Problem: Search the records for "harmonic". Copy every line where it appears.

Given information:
Q: What does r²SCAN give for Pb₇S₆Se in #12 (+1% uniaxial strain parallel to [001]) (remark: doubtful)?
A: The electron effective mass is 0.17 electron masses.

Q: What does PBE+D3(BJ) give for ice VIII (H₂O) (sheared by +1.8% between the [110] and [001] axes)?
A: The electron effective mass is 0.45 electron masses.

Q: What does PW91 give for GaLuO3 in R-3 (remark: doubtful: it includes the strain energy of another functional's geometry)?
A: The formation energy is -2.63 eV per atom.

Q: What does GGA-PBEsol give for In3GaP4 in Amm2?
A: The longest distance from P to its first shell of neighbours is 2.563 Å.

Task: estimate the r²SCAN result for Ta3AlC2 in P63/mmc.
Answer: density of states within about 0.4 eV of the Fermi level 0.172 states/eV per atom

Q: What does GGA-PBE give for ZrGeO4 in P-4m2 (remark: doubtful)?
A: The hole mass (harmonic mean over directions) is 1.623 m_e.

Q: What does r²SCAN give for AlInSc₅N₇ in #8?
A: The calculated smallest direct gap is 1.509 eV.

Q: What does SevenNet-0 (machine-learned potential) give for ZrBaTe₃ in #194?
A: The formation energy is -1.24 eV per atom.

Task: estimate the GGA-PBEsol result for Al₂PAs in #160 (under biaxial strain of +0.5% in the (0001) plane) (remark: without LO-TO splitting).
Answer: highest zone-center phonon 415 cm⁻¹

Q: What does MACE-MPA-0 (machine-learned potential) give for SnTi₂Pb₃O₉ in #8 (-1% uniaxial strain parallel to [001])?
A: The energy relative to the unstrained cell is 0.358 meV/atom and the uniaxial stress, positive in tension is -0.786 GPa.

Q: What does PET-OMat-S (machine-learned potential) give for SnMgN₂ in #187?
A: The bulk modulus is 131 GPa.

Q: What does GGA-PBE give for HgBaO₂ in #166 (+1.6% uniaxial strain parallel to [11̄00])?
A: The mean transverse strain is -0.415 %.

Q: What does GGA-PBEsol give for WMo2 in P-3m1 (+2.4% biaxial strain in the (0001) plane)?
A: The density of states within about 0.2 eV of the Fermi level is 0.583 states/eV per atom, the mean Fermi velocity is 7.133 10⁵ m/s, the energy relative to the unstrained cell is 24.16 meV/atom and the mean in-plane stress, positive in tension is 10.56 GPa.

Q: What does r²SCAN give for bixbyite In₂O₃ in #206 (under biaxial strain of -3% in the (001) plane)?
A: The volume is 12.8 Å³ per atom.
In the lab, unstrained In2O3 (Ia-3) shows a volume of 12.94 Å³/atom (diffraction).

Q: What does PET-OMat-S (machine-learned potential) give for FePtPdNi in Cmmm (+0.75% biaxial strain in the (001) plane)?
A: The energy relative to the unstrained cell is 1.541 meV/atom and the mean in-plane stress, positive in tension is 2.412 GPa.

Task: estimate the SevenNet-0+D3(BJ) (machine-learned potential) result for HfZrO4 in P-4m2 (+2% biaxial strain in the (001) plane) (remark: without LO-TO splitting).
Answer: highest zone-center phonon 623 cm⁻¹

Q: What does GGA-PBE give for InYN₂ in #139 (remark: doubtful)?
A: The hole mass (harmonic mean over directions) is 0.346 m_e.

Q: What does GGA-PBEsol give for InAlN2 in Cm (-0.8% biaxial strain in the (001) plane)?
A: The calculated smallest direct gap is 1.117 eV.
In the lab, Al0.5In0.5N (alloy, wurtzite, P63mc) shows an optical gap of 2.56 eV (film, sputtered on sapphire, degenerate n-type 10^20-10^21 cm-3, Burstein-Moss shifted).

Q: What does PBE+D3(BJ) give for beta-Sn₃N₄ (remark: without LO-TO splitting)?
A: The highest zone-center phonon is 752 cm⁻¹.

Q: What does PW91 give for Pt₄MgLi in #174 (+3.6% equibiaxial strain in (0001), other strain components zero)?
A: The density of states within about 0.2 eV of the Fermi level is 0.569 states/eV per atom, the energy relative to the unstrained cell is 42.43 meV/atom and the mean in-plane stress, positive in tension is 11.13 GPa.

Q: What does WC give for AgLi₅Cl₆ in #164 (-1.5% uniaxial strain parallel to [11̄00])?
A: The calculated band gap is 3.24 eV.

Task: estimate the PET-OMat-S (machine-learned potential) result for SnSi₆C₇ in #160 (-1.5% uniaxial strain parallel to [11̄00]).
Answer: volume 11.2 Å³ per atom

Q: What does PET-OMat-S (machine-learned potential) give for Sn3TeSSe4 in Cm (remark: doubtful: it relaxed to a cell whose proportions differ from the given one's by over 8%; without LO-TO splitting)?
A: The highest zone-center phonon is 268 cm⁻¹.

Task: estimate the LDA result for BN in #187 (under biaxial strain of +4.5% in the (0001) plane) (remark: without LO-TO splitting).
Answer: highest zone-center phonon 1155 cm⁻¹
When unstrained BN (hexagonal, AA' stacking, P63/mmc) is measured, the highest zone-centre phonon is 1366 cm⁻¹ (Raman spectroscopy).

Task: estimate the PET-OMat-S (machine-learned potential) result for Ni₂Ti₂GeSi₃ in #6 (under biaxial strain of +3% in the (001) plane).
Answer: energy relative to the unstrained cell 12.73 meV/atom and mean in-plane stress, positive in tension 4.499 GPa

Q: What does WC give for Ni₃CoZr₄Si₄ in #6 (in the Ti₄CoNi₃Si₄ lattice)?
A: The density of states within about 0.4 eV of the Fermi level is 0.512 states/eV per atom.

Task: estimate the LDA result for ZnTe in P6422 (+0.75% biaxial strain in the (0001) plane).
Answer: energy relative to the unstrained cell 0.797 meV/atom and mean in-plane stress, positive in tension 0.695 GPa

Q: What does WC give for ZrHf₃C₄ in #221?
A: The density of states within about 0.2 eV of the Fermi level is 0.131 states/eV per atom.

Task: estimate the PET-MAD-S 1.6 (machine-learned potential) result for InKNa₂F₆ in #225 (remark: without LO-TO splitting).
Answer: highest zone-center phonon 550 cm⁻¹

Task: estimate the PBE+D3(BJ) result for NbSe2 in P-3m1 (on the lattice of NbS2).
Answer: bulk modulus 110 GPa
Experimentally, unstrained NbSe2 (P63/mmc) has a bulk modulus of 41 GPa.

Task: estimate the PBE+D3 result for InGaO3 in Cm (-1.5% uniaxial strain along [010]) (remark: doubtful).
Answer: hole mass (harmonic mean over directions) 2.389 m_e

Task: estimate the PET-OMAD-S (machine-learned potential) result for Al₂GaInSb₄ in #6.
Answer: bulk modulus 49 GPa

Task response:
A: The hole mass (harmonic mean over directions) is 1.623 m_e.
A: The hole mass (harmonic mean over directions) is 0.346 m_e.
Answer: hole mass (harmonic mean over directions) 2.389 m_e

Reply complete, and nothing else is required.